If they look aimlessly thrown together, these homes have in fact been lovingly decorated over many years, by owners who have a masterful grasp of how to mix colour and pattern, and the importance of scale and placement.
While clutter has been around since the dawn of things, TikTok’s ‘cluttercore’ emerged in recent years as a very Gen Z interpretation – it is intentionally chaotic and unruly and sentimental in expression, advocating for homely interiors that cocoon us in happy moments.
“We are a product of the spaces we inhabit,” says interior designer, Naomi Astley Clarke, “so ensuring that you are surrounded by beauty and the things you love is crucial in making a home you can connect to and cherish. Be it an inherited teapot collection or a particular artist you admire – surround yourself by objects that represent you and your interests.”

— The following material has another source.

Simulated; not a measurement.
{"formula": "KGaP2S7", "space_group": "C2", "property": "spin–orbit splittings at the band edges", "method": {"name": "r²SCAN with spin–orbit coupling", "program": "dft", "known_error": "In our tests on 11 semiconductors with no atom heavier than tellurium, r²SCAN's split-off energies were typically 5% under the measured ones (in Carrier and Wei, arXiv:cond-mat/0403409), while its gaps are usually too narrow, and its spin splittings have had only one test against measurement (Sakano et al., arXiv:1205.3005)."}, "notes": ["The bands, and so the gap, were made self-consistent with spin–orbit coupling, with no atom moved.", "Coordinates of k are in the reciprocal axes of the conventional cell.", "The remaining notes are on the crystal's structure and ground state.", "The gap in r²SCAN is typically 20 to 30% too narrow, by our tests."], "structure": {"cell": {"a": 8.603, "b": 9.757, "c": 6.413, "beta": 97.05}, "sites": [["K", "2a", 0, 0, 0], ["Ga", "2b", 0, 0.595, 0.5], ["P", "4c", 0.2025, 0.254, 0.5764], ["S", "2b", 0, 0.1267, 0.5], ["S", "4c", 0.1475, 0.4251, 0.7296], ["S", "4c", 0.1651, 0.6288, 0.2203], ["S", "4c", 0.1841, 0.7734, 0.6782]], "relaxed_in": "r²SCAN", "starting_structure": "a calculated one from the Open Quantum Materials Database"}, "values": {"r²SCAN_gap_without_the_coupling_eV": 2.41, "r²SCAN_gap_with_the_coupling_eV": 2.4, "valence_top_at": "near k = (0.17, 0, −0.21)", "conduction_bottom_at": "Γ", "valence_spin_splitting_meV": 8, "conduction_spin_splitting_meV": 0, "conduction_spin_splitting_coefficient_α_eV_Å": "under 0.05"}, "ground_state": {"method": "r²SCAN", "program": "dft", "energy_above_hull_meV_per_atom": 28, "magnetic_order": "none"}, "notes_on_the_results": {"notes": ["Without the coupling, neither edge is a threefold level that lies clear of the other bands, so no split-off energy is given.", "Spins at the valence edge: the band's two branches lie 8.1 meV apart. The edge is a valley away from the k-points at which time reversal makes them meet, so it has no linear coefficient.", "Spins at the conduction edge: the band's two branches lie within 1 meV of each other. Near Γ they have no splitting that is linear in k, or one with a coefficient under 0.05 eV Å. The fit gives about 0.017, which is too small to be resolved here."]}, "run_times": {"this_property": ["r²SCAN+SOC single point with band energies (11 atoms, 36 k-points, with a search for the band edges over many further k-points): 65 s on 16 vCPUs (Intel Xeon)."]}}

Here, we share a glimpse into some of the stylish and eclectic homes we have been welcomed into, as well as design tips and decorating advice for achieving an eclectic home full of things.
Mismatched but meaningful
Decorating with lots of objects doesn’t romanticise mess so much as extol the virtues of displaying your most treasured and much-loved pieces. When you have a lot on display, you don’t want to tire of it all, so use meaningful pieces rather than something acquired aimlessly to fill a space.
“Curating an eclectic space requires the careful selection of a small number of beloved items rather than accumulating lots of random things,” says Naomi. “Start off by picking the most special and sentimental objects you have and work from there. Think about connections – be it colour, texture, shape – between things and let that be how you shape the space.”

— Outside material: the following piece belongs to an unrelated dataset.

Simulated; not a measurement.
{"formula": "MoCo3", "space_group": "P6_3/mmc", "property": "core-level shift in X-ray photoemission", "of": {"line": "Mo 3d", "reference": "molybdenum, in space group 229"}, "method": {"name": "r²SCAN without spin–orbit coupling, with a core electron lifted to the Fermi level on one atom in a supercell of 64 atoms, and the valence electrons relaxed (ΔSCF). Our own script subtracts the reference crystal's result", "program": "VASP 6.6.1", "known_error": "Our only tests on magnets were ten lines of Fe, Co, Ni, NiO, Co₃Sn₂S₂, CuBi₂O₄ and VN (to which r²SCAN gives moments), of which divalent Cu's lay 1.5 eV below the measured one, and the others from 0.7 below to 0.4 above, while in ionic oxides without moments most lines were about 1 eV too high."}, "notes": ["A positive shift is a higher binding energy than the reference's. The initial-state part is from the level's depth in the ground state, and the screening part is positive where the hole is screened less well than in the reference. Satellites, vibrations and surfaces are left out.", "The level's depth is from the crystal's own cell, and the screening part from two runs of the supercell with the same settings, with the hole and without. There the hole's atom is a species of its own, and the others may have softer PAW files.", "The reference was calculated at its measured structure.", "The remaining notes are on the crystal's structure and ground state.", "r²SCAN puts the magnetic metals Cr, Fe and Co too low in energy beside many of their compounds, so one that has been made can seem unstable, most of all where that element is among its competing phases.", "A non-collinear magnetic order, of which none was calculated, may be lower.", "r²SCAN can give a metal moments that are too large, or that the real one lacks, and can choose the wrong order."], "caution": "The crystal's structure or ground state is in some doubt; see the notes after the results.", "values": {"binding_energy_from_the_fermi_level_eV": 227.86, "binding_energy_shift_eV": -0.04, "initial_state_part_eV": 0.08, "screening_part_eV": -0.12, "counted_from": "the Fermi level", "reference_counted_from": "the Fermi level"}, "structure": {"cell": {"a": 5.076, "c": 4.132}, "sites": [["Mo", "2c", "1/3", "2/3", 0.25], ["Co", "6h", 0.8374, 0.6748, 0.25]], "relaxed_in": "r²SCAN", "starting_structure": "a measured one from the Crystallography Open Database"}, "ground_state": {"method": "r²SCAN", "program": "our DFT code", "energy_above_hull_meV_per_atom": 102, "magnetic_order": "antiferromagnetic"}, "notes_on_the_results": {"notes": ["The spins were started in the crystal's antiferromagnetic order. The reference, molybdenum, is calculated with no moments allowed, so any shift includes what the moments themselves do.", "The remaining notes are on the crystal's structure and ground state.", "In its magnetic order, a distortion strains the crystal by up to 0.9% and shifts atoms by up to 0.01 Å, which is averaged out in the structure that is given."]}, "run_times": {"this_property": ["VASP, r²SCAN ground state with its core levels, 2 runs: 26 s (1 atom, 24×24×24 k-mesh) and 41 min (16 atoms, 448 k-points, spin-polarised) on 16 vCPUs.", "VASP, r²SCAN ΔSCF core-level binding energy from a ground state and a core-hole run, 2 runs: 4.3 min (27 atoms, 4×4×4 k-mesh) and 84 min (64 atoms, 32 k-points, spin-polarised) on 16 vCPUs (AMD EPYC).", "Together these used 35 vCPU-hours.", "Its runs, timed or not, include those on its reference."]}}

Placement, first and foremost
Your collection of objects should accrue around your furniture, and not in its place. There is little use in a fabulous antique floor lamp if it takes the spot of a much-needed armchair, and having to remove vases and books and trinkets from a desk every time it’s used will become bothersome.
Well-executed clutter should never detract from the function of a room, (but it needn’t add to it, either.) It is there for its warmth and exuberance and personality, not to get in the way.
Clusters and collections
It can be useful to group similar objects together to create little visual pockets in your home. Dotting ten wicker baskets around a room might look like you’ve become totally carried away, but piling them all together in a corner or a disused fireplace looks intentional and interesting.
This is a handy design device if you love collecting specific objects – colourful glassware, old portraits, antique mirrors and so on. “Never stop searching, always give in to your curiosity and if you love something, bring it home,” says award-winning interior designer, Matthew Williamson. “This is invariably a slower method of finding what you need, but once you have it, you’ll love it forever.
“I’m a firm believer that interior design is a life-long process. It’s about the journey and the thrill of finding something you love, and that never has to stop because you feel your home is ‘done’ once the pictures are hung and you’ve chosen your furniture.”
Use threads of colour
An eclectic room that looks stylish and well put together is usually executed with a pretty masterful grasp of colour.
A common misconception here is that a busy space should stick to two or three colours, but having so many layers and elements in such a limited palette can take away much of the spontaneity and sense of abundance that we’re after.
Instead, you should make sure there are two or three recurring colours throughout your room. Don’t limit yourself or your colour palette, but be clever with the little threads of pinks or blues or yellows that run throughout and guide the eye harmoniously around a room.
Apply some loose design rules
In styling a busy room, it’s likely that there will be lots of elements at play, and there are some loose design rules you can apply to create a bit of harmony.
Opposites tend to look good in a pair, especially when it comes to texture, shape and surface material – it’s why metal jugs look really striking full of flowers, and wooden floors can be so enlivened by a fluffy rug. Round decorative plates look wonderful hung next to framed prints, natural rattan lampshades suit shiny ceramic bases and so on. It’s easy to become a bit stalled while trying to create perfect pairings, so consider it a general suggestion rather than a hard and fast rule.
A useful tip when dealing with lots of pattern; two or more patterns that sit side by side should be different in scale. For instance, a dainty floral next to a small polka dot is a bit too much to take in, but either could sit happily with a big candy cane stripe.